The new system allows the robot to push objects multiple times until a sequence of images are collected, which enables the system to segment all the objects in the sequence until the robot recognises the objects. According to UT Dallas, previous approaches have relied on a single push or grasp by the robot to ‘learn’ the object.
“If you ask a robot to pick up the mug or bring you a bottle of water, the robot needs to recognise those objects,” said Dr Yu Xiang, senior author of the paper and assistant professor of computer science in the Erik Jonsson School of Engineering and Computer Science.
The UTD researchers’ technology is designed to help robots detect a variety of objects and to generalise similar versions of common items, such as water bottles that come in different shapes and sizes.
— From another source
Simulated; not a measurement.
{"formula": "La4FeOS6", "space_group": "Cm", "property": "magnetic ground state among collinear orders", "method": {"name": "r²SCAN", "program": "dft", "known_error": "On insulators without a U in our tests, it told rightly whether a magnet has a net moment or is an antiferromagnet in 124 of 135, missed measured ordered moments by 0.4 μB on average, and gave an order to 9 of 22 that really have none. Its competing phases and elements may have used one too. Put on one zero, their energies agreed within 0.13 meV per atom in nine of ten, but about one magnetic run in fifty ended in another state."}, "notes": ["The moments are spins alone, and a site's is that within a sphere whose radius is about 0.4 of its atom's shortest bond.", "A label such as Fe1 counts that element's sites, in the structure's order."], "caution": "Some of these results are doubtful; see the notes after them.", "values": {"magnetic_order": "antiferromagnetic", "kind_of_order_is_decided_in_this_method": true, "net_moment_μB_per_formula_unit": 0.0, "site_moments_μB": {"Fe1": [3.29, -3.29], "Fe2": [3.08, -3.08], "S7": [0.07, -0.07], "S4": [0.1, -0.1], "S8": [0.08, -0.08], "S3": [0.1, -0.1]}, "list_of_orders_from_another_structure_or_filling": [{"order": "the ground state's order (spins opposed in none of the Fe–Fe pairs at 2.48 Å, all at 4.53 Å and 2/3 at 9.49 Å)", "energy_meV_per_magnetic_atom": -40}, {"order": "spins opposed in none of the Fe–Fe pairs at 2.48 Å, none at 4.53 Å and 2/3 at 9.49 Å", "energy_meV_per_magnetic_atom": -38}, {"order": "parallel spins", "energy_meV_per_magnetic_atom": 0}, {"order": "spins opposed in none of the Fe–Fe pairs at 2.48 Å, all at 4.53 Å and none at 9.49 Å", "energy_meV_per_magnetic_atom": 0.5}, {"order": "spins opposed in all of the Fe–Fe pairs at 2.48 Å, all at 4.53 Å and none at 9.49 Å", "energy_meV_per_magnetic_atom": 139}]}, "structure": {"cell": {"a": 16.492, "b": 9.458, "c": 7.016, "beta": 90.97}, "sites": [["La", "2a", 0, 0, 0], ["La", "2a", 0.1359, 0, 0.4695], ["La", "2a", 0.4616, 0, 0.9712], ["La", "2a", 0.6015, 0, 0.508], ["La", "4b", 0.2023, 0.2023, 0.0076], ["La", "4b", 0.3981, 0.2065, 0.5015], ["Fe", "2a", 0.794, 0, 0.2686], ["Fe", "2a", 0.799, 0, 0.9167], ["O", "2a", 0.1337, 0, 0.1265], ["O", "2a", 0.466, 0, 0.6257], ["S", "2a", 0.2701, 0, 0.7287], ["S", "2a", 0.329, 0, 0.2287], ["S", "2a", 0.6667, 0, 0.9134], ["S", "2a", 0.9238, 0, 0.3778], ["S", "4b", 0.0322, 0.298, 0.2272], ["S", "4b", 0.0666, 0.2015, 0.7233], ["S", "4b", 0.2332, 0.3055, 0.3955], ["S", "4b", 0.3675, 0.3001, 0.896]], "relaxed_in": "r²SCAN", "starting_structure": "a guess, made by putting other elements into another crystal's structure, and relaxing or resizing it with learned potentials"}, "ground_state": {"method": "r²SCAN", "program": "dft", "energy_above_hull_meV_per_atom": 26}, "notes_on_the_results": {"notes": ["By their coarse meshes of k-points, the list's energies can be several meV off.", "The crystal's relaxation began in space group P3m1 with 24 atoms in the primitive cell, and didn't keep that symmetry.", "Spins are parallel out to 2.47 Å, and opposed in all of the Fe1–Fe2 pairs at 4.55 Å.", "This is the lowest state found from 13 collinear starts. The list's distances and energies, per Fe, are from rougher runs with fewer k-points, on the structure to which parallel spins first relaxed. With the two compared states relaxed and with the full k-points, this state lies 3.1 meV per Fe below parallel spins. The list leaves out further states, from +165 up. In the list, the states at 0 and +0.5 are metals.", "Parallel spins gain 57 meV per Fe on leaving the crystal's symmetry, under which the electrons share a degenerate level's orbitals equally. That comes from filling some of those orbitals rather than others, together with the distortion, and mostly from the filling if the atoms hardly move. The comparison of the orders allows for it.", "The list is from before parallel spins gained 57 meV per Fe, so its differences hold much of that gain, and aren't couplings of the spins.", "Without a U, the gap in r²SCAN of a compound with moments on an open d shell can be several times too narrow."]}}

Toy packages of common foods, including spaghetti, ketchup and carrots, are being used to train the lab robot, named Ramp.
Ramp is a Fetch Robotics mobile manipulator robot that stands on a round mobile platform and is fitted with a long mechanical arm with seven joints and a two-fingered end effector to grasp objects.
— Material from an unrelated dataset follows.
0.5761, 0.6638], ["In", 0.1513, 0.3083, 0.8034], ["Ba", 0.1313, 0.4871, 0.6091], ["Ba", 0.6059, 0.3954, 0.8772], ["O", 0.835, 0.1806, 0.9676], ["O", 0.0882, 0.6523, 0.7817], ["O", 0.7337, 0.8496, 0.9156]]}, "definitions": "The barrier for holes is the channel's valence edge less the insulator's, and that for electrons is the insulator's conduction edge less the channel's. By our own rule, the glass's valence edge passes over one filled level for every 20 anions, which in oxides usually puts it 0.2 to 0.7 eV under the highest, and with nitrogen can put it further. Its conduction edge passes over up to as many empty levels that are spread over fewer than ten atoms.", "notes_on_the_results": {"known_limit": "Against 12 measured cases on GaN and SiC, ten of this method's conduction edges were within about 0.8 eV, as often high as low. MgO's was about 3 eV too low, and that of an oxide of Al and Ti 1.5 eV too high. So a change in the barrier for electrons between insulators was no better than predicting none. "}, "run_times": ["r²SCAN and HSE06 on the channel's crystal (8 atoms): 8 s on 16 vCPUs (Intel Xeon).", "melt, quench and vibrations of the glass with PET-MAD, 6 runs (99 atoms): 1,519 to 2,910 s each on 4 vCPUs (AMD EPYC).", "r²SCAN relaxation of the glass in the DFT code, 6 runs (99 atoms): 321 to 1,071 s each on 16 vCPUs (AMD EPYC, Intel Xeon).", "levels of the glass in the DFT code, once with HSE06 and twice with dielectric-dependent PBE0, 6 runs (99 atoms): 305 to 490 s each on 16 vCPUs (AMD EPYC).", "melt and quench of the insulator on the channel with PET-MAD, 10 runs (279 atoms): 739 to 1,458 s each on 16 vCPUs (AMD EPYC, Intel Xeon).", "r²SCAN relaxation of the stack in the DFT code, 10 runs (375 atoms): 306 to 617 s each on 16 vCPUs (AMD EPYC, Intel Xeon)."]}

Xiang said robots learn to recognise items in a comparable way to how children learn to interact with toys.
“After pushing the object, the robot learns to recognise it,” Xiang said in a statement. “With that data, we train the AI model so the next time the robot sees the object, it does not need to push it again. By the second time it sees the object, it will just pick it up.”
What is new about the researchers’ method is that the robot pushes each item 15 to 20 times, while the previous interactive perception methods only use a single push. Xiang said multiple pushes enable the robot to take more photos with its RGB-D camera, which includes a depth sensor, to learn about each item in more detail. This reduces the potential for mistakes.
The task of recognising, differentiating and remembering objects – segmentation - is one of the primary functions needed for robots to complete tasks.
“To the best of our knowledge, this is the first system that leverages long-term robot interaction for object segmentation,” said Xiang.
The next step for the researchers is to improve other functions, including planning and control, which could enable tasks such as sorting recycled materials.